The ANM Group was founded in 1872 and is one of the most dynamic, progressive and forward-thinking businesses serving the UK farming, commercial and industrial sectors. It has led to the development of modern auctions centres via electronic and video auctions.
Grant Rogerson, chief executive of ANM Group, said: “As a cooperative, we value working with the University of Aberdeen and by entering this partnership, ANM Group can gain expertise and technology to help the agricultural sector continue its journey to achieve net-zero.
“This joint venture has the capability to position ANM as a leading provider of sustainable solutions within the farming community. We hope to provide invaluable advice and knowledge to our members and customers which will set us ahead as we celebrate our 150th anniversary in 2022. As a group we strive to protect the future of our sector and engage with younger generations, therefore this project has landed at a key time as we look towards the future of our industry.”
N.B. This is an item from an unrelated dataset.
{"subject": "A step of wet etching: the Si–C bond of Si(CH₂SiH₃)(OH)₂–CH₂SiH₃, attacked in water by HF, with 3 further water molecules", "context": "The cluster is a free molecule that stands for one site of SiC or SiCO, with no lattice to hold it. The etchant is met in dilute HF. Clusters and etchants are crossed systematically, so this needn't be a workable etch, and one step's rate isn't a film's etch rate.", "cluster_smiles": "O[Si:1](O)(C[SiH3])[CH2:2][SiH3]", "etchant_smiles": "[FH:3]", "numbered_atoms": "1 is the centre, 2 leaves it, and 3 or an atom like it attacks. Protons on N, O, S and halogens are free to move, so the names are of the starting forms.", "total_charge": 0, "method": {"search": "A learned potential (OrbMol-v2), with a correction for the solvent that we fitted to DFT, searched at random for the complexes, intermediates and saddles, with protons passing directly or by way of the other molecules. It kept only paths on which the named etchant breaks the named bond, though a water may bind the centre too, and which leave the cluster's other bonds whole. So an attack by another of the molecules, on another bond or on a capping group may be faster. Most of that search ran on a quicker network that we taught to copy the potential, which then refined the lowest. All structures are closed shells, so no path by way of radicals, or of the solid's own electrons and holes, was searched.", "structures_and_vibrations": "B3LYP-D4 in PySCF, in a C-PCM continuum of water with SMD's radii (but at least 2 Å for metals), then converged the lowest candidates, followed each saddle downhill to both its ends by relaxations in short steps, and gave the vibrations, by differences of its forces. Its basis is def2-SVP on H to F, and def2-TZVP on heavier atoms without the main groups' f functions, with diffuse functions on N, chalcogens and halogens. Every structure, vibration and energy here is from DFT or beyond. B3LYP-D4 can misjudge two unlike saddles by 30 kJ/mol against ωB97M-V, so one that it passed over may be lower in that method.", "energies": "Final energies are single points by PySCF, in the def2-TZVPD basis with density fitting, in SMD's continuum of water at 25 °C, with SMD18's radii for Br and I and at least 2 Å for each metal. Elements past Kr have def2's scalar-relativistic core potentials, and there is no other relativity, no spin–orbit coupling and no counterpoise correction. The second continuum is C-PCM, with 1.2 times the van der Waals radii (1.32 Å for H, and at least 2.4 Å for metals) and no surface tensions. The values in a vacuum are on the same structures. There most ions with two or more negative charges don't bind their last electrons, which only the basis holds in. CCSD(T) is a composite estimate of its basis limit in a vacuum, with ωB97M-V's solvation energy added: Hartree–Fock in quadruple zeta, MP2's correlation extrapolated from triple and quadruple zeta (both by PySCF), and Psi4's DLPNO-CCSD(T) less its local MP2 in triple zeta, with its normal cut-offs, but for a tight one on pairs and looser ones on triples. The bases are jun-cc-pV(n+d)Z for H, B to F and Al to Cl, cc-pwCVnZ for the d block, and aug-cc-pwCVnZ less its highest diffuse shell for the heavier p block, with core potentials from Cu on. The d block's outer cores and the heavier p block's d shells are correlated, and other cores are frozen. On 14 small reactions of ours, the local approximation was 0.014 eV (0.6% of their mean size) from canonical CCSD(T) on average, and at most 0.04 eV (3%), and bound every complex a little too weakly.", "charges_and_bond_orders": "Charges, Wiberg's bond orders (both in intrinsic atomic orbitals) and frontier levels are ωB97M-V's in SMD. Atoms are numbered by their lines in that point's own structure, and angles are in degrees.", "free_energies": "A free energy adds to each method's energy the zero-point and thermal terms of a rigid rotor and harmonic oscillator, with Grimme's free-rotor entropy for soft modes, at 1 mol/L. Each state is the lowest arrangement that was found for it, with no symmetry number or entropy of conformers, so values are for one bond. Changes of conformer and of hydrogen bonds, the moves of protons away from an intermediate's centre or within the reactants' and products' complexes, and a metal's uptake of water are all taken to be fast.", "barriers_and_rates": "The barrier is the largest rise in free energy along the path, from the separate reactants, their complex, or any intermediate that is reached before that rise's top. B3LYP-D4, with estimated thermal terms, judges which minima off the path are so reached, and in a few cases in 1,000 a near tie there changes the barrier by 10 to 40 kJ/mol. Rates are Eyring's, with no tunnelling or recrossing. The continuum is that of pure water at 25 °C at every temperature, which is a rough stand-in for a hot or concentrated bath, and its own entropy is counted in the energy. Bringing molecules together costs a gas's entropy here, so a barrier from the separate reactants probably grows too fast with temperature, by roughly 15 kJ/mol in 100 K, and these rates give no reliable activation energy."}, "known_errors": "These calculations missed their check against measurements, in every method. On 31 measured rates of molecules in water, ωB97M-V's barriers are 14 kJ/mol (18%) off on average, which is over a hundredfold in rate. It orders 50 of 53 clearly different pairs of molecules' rates rightly, but its differences are about as far off as the measured ones are large. Against 19 etch rates of Si, Ge and their compounds, each taken as one site's barrier, it's 29 kJ/mol (31%) off, and orders only 16 of 21 clear pairs rightly, so it doesn't predict selectivities. Its 22 activation energies are 30 kJ/mol (51%) too low on average. No molecule tested an oxidation, fluoride's attack on Si, or any bond of Si or Ge but Si–O, and nothing tested HfO₂, ZrO₂, a low-k film or any III–V compound but AlN. In our own tests, three new searches in place of the one, with a slightly earlier way of choosing the path, moved 102 barriers by 4 kJ/mol (6%) on average, 13 of them by over 10, and by at most 26. Converging and vibrating the structures again in a triple-zeta basis on every atom moved 21 smaller cases' barriers by 1.2 kJ/mol (1.4%) on average, and by at most 4. The forces leave out the grid's response. Adding it, on a finer grid, moved 34 structures' free energies by 0.3 kJ/mol on average (0.4% of a typical barrier), and by at most 3.", "separate_reactants": {"about": "The zero of every level is the cluster alone at 1 mol/L, and the etchant together with its waters at 1 mol/L, each in the continuum.", "cluster": {"centre": "Si2", "centre's_charge": 1.73, "centre's_neighbours": [{"atoms": "Si2–C6", "group": "CH₂(Si), which leaves", "length_ang": 1.855, "bond_order": 0.8, "charge": -1.12}, {"atoms": "Si2–O1", "group": "OH", "length_ang": 1.662, "bond_order": 0.74, "charge": -0.91, "hydrogen_bonds_accepted": 0, "angle_from_the_leaving_atom": 105}, {"atoms": "Si2–O3", "group": "OH", "length_ang": 1.662, "bond_order": 0.75, "charge": -0.91, "hydrogen_bonds_accepted": 0, "angle_from_the_leaving_atom": 111}, {"atoms": "Si2–C4", "group": "CH₂(Si)", "length_ang": 1.855, "bond_order": 0.79, "charge": -1.13, "angle_from_the_leaving_atom": 114}], "highest_filled_eV": -10.302, "lowest_empty_eV": 0.844}, "etchant_with_its_waters": {"molecules": "HF + 3 H₂O", "highest_filled_eV": -11.694}}, "mechanism": "dissociative: the bond breaks before the new group binds", "lowest_path_found": [{"point": "the reactants' complex", "molecules": "Si₃C₂H₁₂O₂ + HF + 3 H₂O", "free_energy_at_25_C_kJ_per_mol": {"ωB97M-V": 22.6, "PBE0-D3(BJ)": 16.3, "r²SCAN-D4": 15.5, "LC-ωPBE-D3(BJ)": 21.5, "ωB97M-V in C-PCM": 20.5}, "energy_without_thermal_terms_by_ωB97M-V_kJ_per_mol": -33.0, "centre": "Si2", "centre's_charge": 1.73, "centre's_neighbours": [{"atoms": "Si2–C6", "group": "CH₂(Si), which leaves", "length_ang": 1.853, "bond_order": 0.8, "charge": -1.12}, {"atoms": "Si2–O1", "group": "OH", "length_ang": 1.651, "bond_order": 0.76, "charge": -0.9, "hydrogen_bonds_accepted": 1, "angle_from_the_leaving_atom": 108}, {"atoms": "Si2–O3", "group": "OH", "length_ang": 1.676, "bond_order": 0.7, "charge": -0.87, "hydrogen_bonds_accepted": 1, "angle_from_the_leaving_atom": 110}, {"atoms": "Si2–C4", "group": "CH₂(Si)", "length_ang": 1.858, "bond_order": 0.79, "charge": -1.12, "angle_from_the_leaving_atom": 113}]}, {"point": "saddle 1", "what": "Between the two ends of its descents, Si2–C6 breaks and H24 moves from F8 to C6.", "unstable_mode_per_cm": "884i", "that_mode_mostly_changes": ["F8–H24", "C6–H24"], "free_energy_at_25_C_kJ_per_mol": {"ωB97M-V": 147.9, "PBE0-D3(BJ)": 143.3, "r²SCAN-D4": 133.2, "LC-ωPBE-D3(BJ)": 147.6, "ωB97M-V in C-PCM": 154.8}, "energy_without_thermal_terms_by_ωB97M-V_kJ_per_mol": 106.6, "centre": "Si2", "centre's_charge": 1.77, "centre's_neighbours": [{"atoms": "Si2–C6", "group": "CH₃(Si), which leaves", "length_ang": 1.958, "bond_order": 0.54, "charge": -1.11}, {"atoms": "Si2–O1", "group": "OH", "length_ang": 1.643, "bond_order": 0.78, "charge": -0.9, "hydrogen_bonds_accepted": 0, "angle_from_the_leaving_atom": 109}, {"atoms": "Si2–O3", "group": "OH", "length_ang": 1.619, "bond_order": 0.83, "charge": -0.92, "hydrogen_bonds_accepted": 0, "angle_from_the_leaving_atom": 109}, {"atoms": "Si2–C4", "group": "CH₂(Si)", "length_ang": 1.841, "bond_order": 0.83, "charge": -1.11, "angle_from_the_leaving_atom": 107}], "other_changing_bonds": [{"atoms": "C6–H24", "length_ang": 1.328, "bond_order": 0.45}, {"atoms": "F8–H24", "length_ang": 1.238, "bond_order": 0.32}], "other_imaginary_modes_counted_as_real_per_cm": ["70i"]}, {"point": "intermediate 1", "what": "an intermediate with the bond broken and nothing in its place", "molecules": "Si₂CH₇O₂⁺ + SiCH₆ + F⁻ + 3 H₂O", "free_energy_at_25_C_kJ_per_mol": {"ωB97M-V": 112.9, "PBE0-D3(BJ)": 105.2, "r²SCAN-D4": 92.6, "LC-ωPBE-D3(BJ)": 118.5, "ωB97M-V in C-PCM": 115.3}, "energy_without_thermal_terms_by_ωB97M-V_kJ_per_mol": 60.9, "centre": "Si2", "centre's_charge": 1.77, "centre's_neighbours": [{"atoms": "Si2–C6", "group": "CH₃(Si), which leaves", "length_ang": 3.869, "bond_order": 0, "charge": -0.89}, {"atoms": "Si2–O1", "group": "OH", "length_ang": 1.58, "bond_order": 0.97, "charge": -0.92, "hydrogen_bonds_accepted": 0, "angle_from_the_leaving_atom": 120}, {"atoms": "Si2–O3", "group": "OH", "length_ang": 1.591, "bond_order": 0.91, "charge": -0.91, "hydrogen_bonds_accepted": 0, "angle_from_the_leaving_atom": 60}, {"atoms": "Si2–C4", "group": "CH₂(Si)", "length_ang": 1.824, "bond_order": 0.87, "charge": -1.12, "angle_from_the_leaving_atom": 109}]}, {"point": "saddle 2", "what": "Between the two ends of its descents, H13 moves from O3 to O9 and H26 moves from O9 to F8.", "unstable_mode_per_cm": "762i", "that_mode_mostly_changes": ["O3–H13", "O9–H13"], "free_energy_at_25_C_kJ_per_mol": {"ωB97M-V": 132.0, "PBE0-D3(BJ)": 120.2, "r²SCAN-D4": 105.6, "LC-ωPBE-D3(BJ)": 134.6, "ωB97M-V in C-PCM": 135.5}, "energy_without_thermal_terms_by_ωB97M-V_kJ_per_mol": 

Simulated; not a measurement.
{"formula": "Hf2ON2", "space_group": "P1", "property": "orbital make-up of the electronic states", "method": {"name": "r²SCAN, with Löwdin's projections of the states", "program": "our DFT code", "known_error": "In our tests on 61 crystals, our DFT code and VASP agreed within 0.05 eV on a centre and 1 point on a share nine times in ten, but another choice of orbitals often changes a share by 10 to 60% of itself, and typically moves a centre by 0.1 eV, or by 0.3 for an early metal's d and 0.7 for a metal's p."}, "notes": ["Our DFT code projects the states on free atoms' orbitals, made orthogonal by Löwdin's method, and our own script averages over energy, so counts and shares are approximate.", "A shell's centre is the mean energy of the middle 80% of its filled states, over all its element's atoms, and its marks are the means around their 10% and 90% points. Its count includes its share of the bonds, so a formally empty shell has one too.", "What a shell has below the lowest energy that is counted, as in the 2s bands of N, O and F, is left out, so its count can be short.", "Energies are from the valence-band top, and states are counted down to −12 eV. A shell may have gaps between its marks, so its centre is a mean and needn't be a level. Weight in a distant band can pull a mark far out, and the centre too.", "The shares of the highest filled and the lowest empty state are means over any states that are degenerate with them. Those within 0.3 eV can differ, since a flatter band nearby can outweigh that state.", "The rest of the states lies in shells that aren't named, such as most elements' outer s, or in no orbital, as between the atoms. Most metals' empty p shells aren't projected on, so their neighbours' counts and shares take in part of that weight.", "These states are calculated without spin–orbit coupling, which would split Hf 5d.", "The remaining notes are on the crystal's structure and ground state.", "The gap in r²SCAN is typically 20 to 30% too narrow, by our tests."], "caution": "The crystal's structure or ground state is in some doubt; see the notes after the results.", "structure": {"cell": {"a": 5.388, "b": 6.442, "c": 6.98, "alpha": 76.74, "beta": 89.69, "gamma": 89.96}, "sites": [["Hf", "1a", 0, 0, 0], ["Hf", "1a", 0.0111, 0.4998, -0.0018], ["Hf", "1a", 0.0634, 0.6369, 0.4534], ["Hf", "1a", 0.0675, 0.1341, 0.4571], ["Hf", "1a", 0.4953, 0.9512, 0.1951], ["Hf", "1a", 0.5134, 0.4507, 0.191], ["Hf", "1a", 0.5733, 0.8139, 0.7432], ["Hf", "1a", 0.6089, 0.3218, 0.7158], ["O", "1a", 0.3228, 0.3772, 0.4931], ["O", "1a", 0.3526, 0.0428, 0.8511], ["O", "1a", 0.3565, 0.5305, 0.8466], ["O", "1a", 0.8513, 0.9175, 0.3378], ["N", "1a", 0.2242, 0.7083, 0.1564], ["N", "1a", 0.2257, 0.2119, 0.1605], ["N", "1a", 0.3409, 0.8768, 0.4857], ["N", "1a", 0.7223, 0.7373, 0.0413], ["N", "1a", 0.7289, 0.2456, 0.0271], ["N", "1a", 0.82, 0.4028, 0.3766], ["N", "1a", 0.8445, 0.0607, 0.7147], ["N", "1a", 0.8471, 0.5818, 0.7126]], "relaxed_in": "r²SCAN", "starting_structure": "a calculated one from the Materials Project"}, "values": {"filled_shells": {"Hf 5d": {"electrons_per_atom": 1.9, "centre_eV": -3.61, "lower_mark_eV": -5.6, "upper_mark_eV": -1.4}, "O 2p": {"electrons_per_atom": 4.9, "centre_eV": -4.06, "lower_mark_eV": -5.7, "upper_mark_eV": -1.7}, "N 2p": {"electrons_per_atom": 4.2, "centre_eV": -2.5, "lower_mark_eV": -4.8, "upper_mark_eV": -0.7}}, "shares_within_0.3_eV_of_the_valence_band_top_percent": {"N 2p": 79, "Hf 5d": 10, "O 2p": 8, "the rest": 4}, "shares_within_0.3_eV_of_the_conduction_band_bottom_percent": {"Hf 5d": 73, "N 2p": 16, "O 2p": 4, "the rest": 7}, "shares_of_the_highest_filled_state_percent": {"N 2p": 77, "O 2p": 12, "Hf 5d": 7, "the rest": 3}, "shares_of_the_lowest_empty_state_percent": {"Hf 5d": 75, "N 2p": 13, "O 2p": 3, "the rest": 9}}, "ground_state": {"method": "r²SCAN", "program": "our DFT code", "energy_above_hull_meV_per_atom": 72, "magnetic_order": "none"}, "notes_on_the_results": {"notes": ["The remaining notes are on the crystal's structure and ground state.", "The crystal lies 72 meV per atom above another structure of this formula, one from the Materials Project in space group P1 too but with its atoms arranged differently."]}, "run_times": {"this_property": ["Our DFT code, r²SCAN single point with density of states (20 atoms, 80 k-points, 792-point k-mesh for the density of states): 1.9 min on 16 vCPUs (AMD EPYC)."]}}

Dr Alireza Maheri, the School of Engineering’s Champion in Energy Transition, said: “This partnership provides us with an excellent opportunity to expand the impact of our research in distributed hybrid renewable energy systems and the ANM Group to play its role in meeting Scotland’s net-zero targets through a fair energy transition.”
A university graduate will work full time onsite at ANM Group’s Thainstone base in Aberdeenshire from early this year. Dependent on trials, the project could see micro turbines go into production as early as 2023.